Israel’s High Court ordered army bulldozers to temporarily halt the demolition of Palestinian homes in a military firing zone after a number of homes were razed Tuesday morning.
Israeli forces began destroying dozens of structures Tuesday morning in two Palestinian villages south of Hebron, after the buildings were declared illegal by the body that oversees civilian Israeli activities in the territories.
The High Court ordered a stop to the demolitions until at least February 9 and required the state to respond by that date.
Before the court’s stay was ordered, soldiers destroyed 24 structures in and around the village of Khirbet Jenbah south of Hebron, the Association of Civil Rights in Israel said.
Forces arrived at around 7 a.m. and carried out the demolitions, leaving 12 families temporarily homeless, Nidal Younes, head of a local village council, told AFP.
“In total it is around 80 people,” he said.
Approximately 40 buildings had been marked for demolition in the village and neighboring hamlet Khirbat el-Halawa, according to the B’tselem organization.
The Defense Ministry’s Coordinator of Government Activities in the Territories confirmed the demolitions and said they came after a drawn-out arbitration over the fate of the buildings yielded no results.
“The buildings being demolished in Firing Zone 918 were illegally constructed,” COGAT said in a statement. “During the last two years, the [Defense Ministry] Civil Administration has been conducting a dialogue process with the population in order to legalize the structures. When the building owners showed no willingness to get the situation in order and illegal construction did not stop, measures were taken in accordance with the law.”
Firing Zone 918 encompasses approximately 115 square miles and was declared a restricted military zone in the 1970s.
In 1999 evacuation orders were issued to inhabitants of the villages in the area, sparking a long legal battle.
The petition against the demolitions was presented by The Society of St. Yves, a Catholic human rights NGO based in Israel.

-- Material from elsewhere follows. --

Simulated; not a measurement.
{"formula": "FrKAu2", "space_group": "Amm2", "property": "orbital make-up of the electronic states", "method": {"name": "r²SCAN, with Löwdin's projections of the states", "program": "our DFT code", "known_error": "In our tests on 61 crystals, our DFT code and VASP agreed within 0.05 eV on a centre and 1 point on a share nine times in ten, but another choice of orbitals often changes a share by 10 to 60% of itself, and typically moves a centre by 0.1 eV, or by 0.3 for an early metal's d and 0.7 for a metal's p."}, "notes": ["Our DFT code projects the states on free atoms' orbitals, made orthogonal by Löwdin's method, and our own script averages over energy, so counts and shares are approximate.", "A shell's centre is the mean energy of the middle 80% of its filled states, over all its element's atoms, and its marks are the means around their 10% and 90% points. Its count includes its share of the bonds, so a formally empty shell has one too.", "Energies are from the valence-band top, and states are counted down to −12 eV, or −17 for K 3p. A shell may have gaps between its marks, so its centre is a mean and needn't be a level. Weight in a distant band can pull a mark far out, and the centre too.", "The shares of the highest filled and the lowest empty state are means over any states that are degenerate with them. Those within 0.3 eV can differ, since a flatter band nearby can outweigh that state.", "These states are calculated without spin–orbit coupling, which would split Au 5d.", "The remaining notes are on the crystal's structure and ground state.", "Nearly all the compounds of Fr from which the hull is built are copies of like elements' compounds, so a missing competing phase is likelier than usual.", "In an intermetallic compound, boride, carbide or silicide of a transition metal, the gap in r²SCAN can be too wide as well as too narrow.", "With spin–orbit coupling a gap in r²SCAN is usually too narrow, so it needn't be nearer the real one than the gap without."], "caution": "Some of these results are doubtful; see the notes after them.", "structure": {"cell": {"a": 4.892, "b": 4.809, "c": 12.781}, "sites": [["Fr", "2a", 0, 0, 0], ["K", "2b", 0.5, 0, 0.2791], ["Au", "2a", 0, 0, 0.7152], ["Au", "2b", 0.5, 0, 0.5959]], "relaxed_in": "r²SCAN", "starting_structure": "a guess, made by putting other elements into another crystal's structure, with its cell estimated from like compounds, by learned potentials and a fit to DFT's volumes"}, "values": {"filled_shells": {"K 3p": {"electrons_per_atom": 6.0, "centre_eV": -15.09, "lower_mark_eV": -15.1, "upper_mark_eV": -15.0}, "Au 5d": {"electrons_per_atom": 9.9, "centre_eV": -3.3, "lower_mark_eV": -4.2, "upper_mark_eV": -2.5}}, "shares_within_0.3_eV_of_the_valence_band_top_percent": {"Au 5d": 4, "the rest": 96}, "shares_within_0.3_eV_of_the_conduction_band_bottom_percent": {"Au 5d": 2, "the rest": 98}, "shares_of_the_highest_filled_state_percent": {"Au 5d": 4, "the rest": 96}, "shares_of_the_lowest_empty_state_percent": {"Au 5d": 1, "the rest": 99}}, "ground_state": {"method": "r²SCAN", "program": "our DFT code", "energy_above_hull_meV_per_atom": 31, "magnetic_order": "none"}, "notes_on_the_results": {"notes": ["The highest energy at which K 3p holds most of the states is −14.99 eV, and the next band begins 6.20 eV above that.", "The rest of the states lies in shells that aren't named, such as most elements' outer s, or in no orbital, as between the atoms. At the valence-band top and conduction-band bottom it is so large that the named shells are a poor description. Most metals' empty p shells aren't projected on, so their neighbours' counts and shares take in part of that weight."]}, "run_times": {"this_property": ["Our DFT code, r²SCAN single point with density of states (4 atoms, 294 k-points, 12×12×12 k-mesh for the density of states): 32 s on 16 vCPUs (Intel Xeon)."]}}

According to a statement on the group’s Facebook page, the structures marked for demolition were funded by the European Union.
An EU spokesperson in East Jerusalem confirmed that 10 buildings out of those demolished were EU funded and criticized the decision to raze the structures.
Army veterans group Breaking the Silence, which says it exposes IDF wrongdoing in the territories, called the move the “largest demolition order” in over a decade.
The Defense Ministry has declared that the structures do not have the appropriate permits.
The Supreme Court ruled in May that the Civil Administration had the right to demolish Palestinian homes in the area because they had been built without permission.
Human rights groups have repeatedly challenged Israel’s claim to the land, arguing it is illegal to establish a military zone in occupied territory, Sarit Michaeli from B’Tselem told AFP.
The families, many of whom are cave dwellers, argue their ancestors have lived on the land since long before Israel occupied the West Bank in 1967.
In total, more than 1,000 people could be affected, Michaeli explained, as there are around 10 other villages that could face similar action.
In a letter sent to Defense Minister Moshe Ya’alon Tuesday morning, Knesset Member Dov Khenin of the Joint (Arab) List called for the demolitions to be stopped, saying they would leave people homeless in the middle of the cold winter months.
“The decision came without prior warning, in a sudden and extreme move that will leave many families without a roof over their heads during the winter,” Khenin wrote.